Take this morning for example - up at the palacial time of 8am, made breakfasts for the younger children, had running battle with Little Miss Seven about her breakfast not being as big as her sister’s, let the chickens out, put the lego away, had a shower, got dressed, brushed my teeth, made W a drink and some toast, emptied the dishwasher, filled it back up again… all in all, a pretty normal first hour of the day around here.
There is a saving grace though. A completely unpredicted (although hoped for) turn of events. Our children are finally making friends in the neighbourhood.

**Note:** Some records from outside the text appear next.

{"formula": "low-density amorphous InGaZnO4 (5.24 g/cm³)", "case": "O atom (bonded to 2 In and 1 Zn; 2.42 Å from the defect) at an O vacancy (charge +2; the missing O was bonded to 1 In, 1 Ga and 1 Zn; nearest metals In at 2.2 Å, Zn at 2.2 Å, Ga at 2.8 Å, Zn at 3.1 Å and In at 3.5 Å)", "xc": "LAK on r2SCAN geometries", "remark": "such values missed their lab check; a learned potential made the glass; includes a lasting rearrangement of the glass", "quadrupole coupling C_Q of ¹⁷O [MHz]": -4.82}
{"formula": "amorphous indium gallium zinc oxide with an atomic ratio of In:Ga:Zn = 1:2:1", "case": "O atom (bonded to 1 Ga and 2 Zn; to 1 In, 1 Ga and 2 Zn without the defect; 2.63 Å from the defect) at interstitial H (charge +1; as a hydroxyl; nearest metals Ga at 2.5 Å, In at 2.7 Å, Zn at 2.7 Å, In at 2.9 Å and Ga at 2.9 Å)", "xc": "LAK on r2SCAN geometries", "remark": "such values missed their lab check; a learned potential made the glass; the sign means little, as η is near 1", "quadrupole coupling C_Q of ¹⁷O [MHz]": -2.29}
{"formula": "amorphous indium gallium zinc oxide with an atomic ratio of In:Ga:Zn = 1:3:2", "case": "O atom (bonded to 1 In, 1 Ga and 2 Zn at 1.96 to 2.28 Å), defect-free, quenched sample 1", "xc": "LAK on r2SCAN geometries", "remark": "such values missed their lab check; a learned potential made the glass; the sign means little, as η is near 1", "quadrupole coupling C_Q of ¹⁷O [MHz]": -2.09}
{"formula": "indium gallium oxide (amorphous, 1 In per 5 Ga)", "case": "O atom (neighbours Ga at 1.83 Å (which has 4 O), Ga at 2.01 Å (5 O), In at 2.24 Å (5 O); 3.27 Å from the defect) at an O vacancy (charge 0; the missing O was bonded to 2 In and 2 Ga; nearest metals In at 2.0 Å, In at 2.0 Å, Ga at 2.1 Å, Ga at 2.5 Å and Ga at 3.1 Å)", "xc": "HSE06 on r2SCAN geometries", "remark": "such values missed their lab check; a learned potential made the glass", "quadrupole coupling C_Q of ¹⁷O [MHz]": -4.87, "field-gradient asymmetry η": 0.79}
{"formula": "amorphous indium gallium zinc oxide with an atomic ratio of In:Ga:Zn = 5:1:3", "case": "O atom (bonded to 3 In and 1 Zn; 2.75 Å from the defect) (the higher in coupling of 2 such) at an O vacancy holding one H (charge -1; as H on metal; the missing O was bonded to 2 In, 1 Ga and 1 Zn; nearest metals In at 1.8 Å, In at 1.9 Å, In at 2.7 Å, In at 3.3 Å and Ga at 3.6 Å)", "xc": "DFT-r2SCAN", "remark": "such values missed their lab check; a learned potential made the glass; it may ionize in a larger cell; metals trap two of the electrons, and in HSE06 such forms are almost never as stable as charge +1", "quadrupole coupling C_Q of ¹⁷O [MHz]": 1.66, "field-gradient asymmetry η": 0.40}
{"formula": "amorphous indium gallium zinc oxide with an atomic ratio of In:Ga:Zn = 5:1:6", "case": "O atom (bonded to 3 In and 1 Zn; 3.76 Å from the defect) at interstitial H (charge -1; as H on metal; nearest metals Zn at 1.7 Å, In at 2.0 Å, In at 2.8 Å, In at 3.0 Å and Zn at 3.1 Å)", "xc": "HSE06 on r2SCAN geometries", "remark": "such values missed their lab check; a learned potential made the glass; usually not the lowest form at this charge", "quadrupole coupling C_Q of ¹⁷O [MHz]": -2.53}
{"formula": "amorphous indium gallium zinc oxide with an atomic ratio of In:Ga:Zn = 3:1:1", "case": "O atom (bonded to 3 In; 2.72 Å from the defect) at interstitial H (charge -1; as H on metal; nearest metals In at 2.0 Å, In at 2.0 Å, In at 2.8 Å, In at 2.9 Å and In at 3.0 Å)", "xc": "LAK on r2SCAN geometries", "remark": "such values missed their lab check; a learned potential made the glass; usually not the lowest form at this charge; includes a lasting rearrangement of the glass", "quadrupole coupling C_Q of ¹⁷O [MHz]": 5.23}
{"formula": "amorphous indium gallium zinc oxide with an atomic ratio of In:Ga:Zn = 3:1:2", "case": "O atom (bonded to 2 In and 1 Ga; 3.61 Å from the defect) at an O vacancy holding one H (charge +1; as H on metal; the missing O was bonded to 2 In and 2 Zn; nearest metals Zn at 1.8 Å, In at 2.1 Å, In at 2.5 Å, Zn at 2.6 Å and In at 3.1 Å)", "xc": "LAK on r2SCAN geometries", "remark": "such values missed their lab check; a learned potential made the glass", "quadrupole coupling C_Q of ¹⁷O [MHz]": 4.24}
{"formula": "gallium zinc oxide (amorphous, 1 Ga per 5 Zn)", "case": "O atom (bonded to 4 Zn; 3.06 Å from the defect) at interstitial H (charge -1; as a hydroxyl; nearest metals Zn at 2.2 Å, Ga at 2.3 Å, Zn at 2.5 Å, Zn at 2.6 Å and Zn at 2.7 Å)", "xc": "HSE06 on r2SCAN geometries", "remark": "such values missed their lab check; a learned potential made the glass; metals trap two of the electrons, and in HSE06 such forms are almost never as stable as charge +1; includes a lasting rearrangement of the glass; the sign means little, as η is near 1", "quadrupole coupling C_Q of ¹⁷O [MHz]": 1.69}
{"formula": "amorphous indium gallium zinc oxide with an atomic ratio of In:Ga:Zn = 2:2:1", "case": "O atom (bonded to 2 Ga and 2 Zn; 3.06 Å from the defect) at interstitial H (charge -1; as a hydroxyl; nearest metals Zn at 2.3 Å, Zn at 2.4 Å, Ga at 2.7 Å, Zn at 2.7 Å and Ga at 2.7 Å)", "xc": "DFT-r2SCAN", "remark": "such values missed their lab check; a learned potential made the glass; the structure isn't a minimum in HSE06; metals trap two of the electrons, and in HSE06 such forms are almost never as stable as charge +1", "quadrupole coupling C_Q of ¹⁷O [MHz]": -3.24, "field-gradient asymmetry η": 0.66}
{"formula": "amorphous indium gallium zinc oxide with an atomic ratio of In:Ga:Zn = 4:2:3", "case": "O atom (bonded to 2 In and 1 Ga; 2.52 Å from the defect) at interstitial H (charge -1; as H on metal; nearest metals In at 1.7 Å, In at 2.1 Å, Zn at 2.9 Å, Ga at 3.0 Å and In at 3.1 Å)", "xc": "LAK on r2SCAN geometries", "remark": "such values missed their lab check; a learned potential made the glass; usually not the lowest form at this charge", "quadrupole coupling C_Q of ¹⁷O [MHz]": 3.89}
{"formula": "amorphous indium gallium zinc oxide with an atomic ratio of In:Ga:Zn = 1:1:4", "case": "O atom (bonded to 1 In, 1 Ga and 2 Zn; 2.62 Å from the defect) at interstitial H (charge -1; as a hydroxyl; nearest metals Zn at 2.3 Å, In at 2.6 Å, Ga at 2.7 Å, In at 2.8 Å and Ga at 2.8 Å)", "xc": "DFT-r2SCAN", "remark": "such values missed their lab check; a learned potential made the glass; it may ionize in a larger cell; metals trap two of the electrons, and in HSE06 such forms are almost never as stable as charge +1", "quadrupole coupling C_Q of ¹⁷O [MHz]": 2.21, "field-gradient asymmetry η": 0.75}
{"formula": "amorphous indium gallium zinc oxide with an atomic ratio of In:Ga:Zn = 1:1:2", "case": "O atom (bonded to 1 In and 2 Ga; 2.63 Å from the defect) at an O vacancy holding one H (charge -1; as H on metal; the missing O was bonded to 1 Ga and 2 Zn; nearest metals Zn at 1.6 Å, Zn at 1.9 Å, Ga at 2.0 Å, Zn at 2.9 Å and Ga at 3.3 Å)", "xc": "DFT-r2SCAN", "remark": "such values missed their lab check; a learned potential made the glass; it may ionize in a larger cell; metals trap two of the electrons, and in HSE06 such forms are almost never as stable as charge +1", "quadrupole coupling C_Q of ¹⁷O [MHz]": 5.04, "field-gradient asymmetry η": 0.83}
{"formula": "indium gallium oxide (amorphous, 2 In per 1 Ga)", "case": "O atom (bonded to 4 In at 2.17 to 2.47 Å), defect-free, quenched sample 1", "xc": "LAK on r2SCAN geometries", "remark": "such values missed their lab check; a learned potential made the glass", "quadrupole coupling C_Q of ¹⁷O [MHz]": -1.94}
{"formula": "amorphous indium gallium zinc oxide with an atomic ratio of In:Ga:Zn = 1:4:1", "case": "O atom (bonded to 1 In and 2 Ga at 1.86 to 2.11 Å) (the lower in coupling of 2 such), defect-free, quenched sample 1", "xc": "HSE06 on r2SCAN geometries", "remark": "such values missed their lab check; a learned potential made the glass", "quadrupole coupling C_Q of ¹⁷O [MHz]": 3.96}
{"formula": "amorphous In-Ga-Zn oxide (In:Ga:Zn = 1:3:6)", "case": "O atom (bonded to 1 In, 1 Ga and 1 Zn; 3.13 Å from the defect) at an O vacancy holding one H (charge -1; as H on metal; the missing O was bonded to 1 In, 1 Ga and 1 Zn; nearest metals Ga at 2.1 Å, Zn at 2.3 Å, Zn at 3.1 Å, In at 3.4 Å and Zn at 3.5 Å)", "xc": "LAK on r2SCAN geometries", "remark": "such values missed their lab check; a learned potential made the glass; it may ionize in a larger cell; metals trap two of the electrons, and in HSE06 such forms are almost never as stable as charge +1", "quadrupole coupling C_Q of ¹⁷O [MHz]": 3.65}
{"formula": "indium zinc oxide (amorphous, 1 In per 1 Zn)", "case": "O atom (bonded to 2 In and 2 Zn at 1.94 to 2.24 Å), defect-free, quenched sample 1", "xc": "r2SCAN with semicore states", "remark": "such values missed their lab check; a learned potential made the glass", "quadrupole coupling C_Q of ¹⁷O [MHz]": 1.80}
{"formula": "amorphous In-Ga-Zn oxide (In:Ga:Zn = 3:2:1)", "case": "O atom (bonded to 3 In; 2.86 Å from the defect) at an O vacancy (charge +2; the missing O was bonded to 2 In and 1 Ga; nearest metals In at 2.2 Å, Ga at 2.3 Å, In at 2.6 Å, In at 3.0 Å and Ga at 3.4 Å)", "xc": "HSE06 on r2SCAN geometries", "remark": "such values missed their lab check; a learned potential made the glass", "quadrupole coupling C_Q of ¹⁷O [MHz]": 5.62}
{"formula": "amorphous In-Ga oxide (In:Ga = 3:1)", "case": "O atom (bonded to 2 In and 1 Ga at 1.81 to 2.09 Å), defect-free, quenched sample 1", "xc": "LAK on r2SCAN geometries", "remark": "such values missed their lab check; a learned potential made the glass", "quadrupole coupling C_Q of ¹⁷O [MHz]": 5.28}
{"formula": "amorphous In-Ga-Zn oxide (In:Ga:Zn = 2:1:1)", "case": "O atom (bonded to 1 In, 1 Ga and 2 Zn; 2.96 Å from the defect) at interstitial H (charge -1; as H on metal; nearest metals Zn at 1.7 Å, Zn at 1.7 Å, In at 2.5 Å, Ga at 3.0 Å and Zn at 3.2 Å)", "xc": "LAK on r2SCAN geometries", "remark": "such values missed their lab check; a learned potential made the glass; usually not the lowest form at this charge", "quadrupole coupling C_Q of ¹⁷O [MHz]": 3.16}
{"formula": "glassy Ga2O3", "case": "O atom (bonded to 3 Ga at 1.86 to 2.02 Å), defect-free, quenched sample 4", "xc": "HSE06 on r2SCAN geometries", "remark": "such values missed their lab check; a learned potential made the glass", "quadrupole coupling C_Q of ¹⁷O [MHz]": 6.03}
{"formula": "indium gallium oxide (amorphous, 1 In per 1 Ga)", "case": "O atom (of a hydroxyl; neighbours Ga at 1.98 Å (which has 5 O), Ga at 2.04 Å (5 O), In at 2.44 Å (5 O); H at 1.001 Å; 1.0 Å from the defect) at interstitial H (charge -1; as a hydroxyl; nearest metals Ga at 2.4 Å, Ga at 2.5 Å, Ga at 2.5 Å, Ga at 2.8 Å and In at 2.9 Å)", "xc": "LAK on r2SCAN geometries", "remark": "such values missed their lab check; a learned potential made the glass; it may ionize in a larger cell; metals trap two of the electrons, and in HSE06 such forms are almost never as stable as charge +1; includes a lasting rearrangement of the glass", "quadrupole coupling C_Q of ¹⁷O [MHz]": -4.36, "field-gradient asymmetry η": 0.12}
{"formula": "amorphous In-Zn oxide (In:Zn = 1:5)", "case": "O atom (bonded to 3 Zn; 2.86 Å from the defect) at an O vacancy holding one H (charge +1; as H on metal; the missing O was bonded to 4 Zn; nearest metals Zn at 2.0 Å, Zn at 2.1 Å, Zn at 2.2 Å, Zn at 2.6 Å and Zn at 3.6 Å)", "xc": "DFT-r2SCAN", "remark": "such values missed their lab check; a learned potential made the glass; includes a lasting rearrangement of the glass", "quadrupole coupling C_Q of ¹⁷O [MHz]": 2.90, "field-gradient asymmetry η": 0.43}
{"formula": "indium zinc oxide (amorphous, 1 In per 3 Zn)", "case": "O atom (bonded to 3 In and 1 Zn; 3.68 Å from the defect) at an O vacancy (charge +2; the missing O was bonded to 1 In and 3 Zn; nearest metals Zn at 2.0 Å, Zn at 2.3 Å, In at 2.6 Å, Zn at 2.7 Å and Zn at 3.3 Å)", "xc": "HSE06 on r2SCAN geometries", "remark": "such values missed their lab check; a learned potential made the glass", "quadrupole coupling C_Q of ¹⁷O [MHz]": 3.77}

Weekends have turned from attempts to hijack our attention and destroy the house, to hour upon hour spent in the playpark, or on the green in front of our house playing all manner of games with the children who live nearby. We still have the dilemma of our younger children who are not quite old enough to be out on their own, but their big sister happily accompanies them because she has friends out there too.
It’s fun catching fleeting glimpses of them making new friends, settling arguments, bargaining, competing, fighting, making up, and doing all the other things children do. While our children are pre-armed with many of the skills they need - by virtue of being sisters, and being surrounded by finite resources that they usually have to share to some extent - we can now only hope that we have done a good enough job in preparing them for the years to come.
Our job now changes to one of being there - being there to give advice when sought, to pick up, to rub the bruised ego, to distract, to chide, and do all the other things that parents do. No doubt in time the job will change into one closely approximating a bankcash-point, but for the moment we’ll enjoy the friends, the drama, and the mayhem.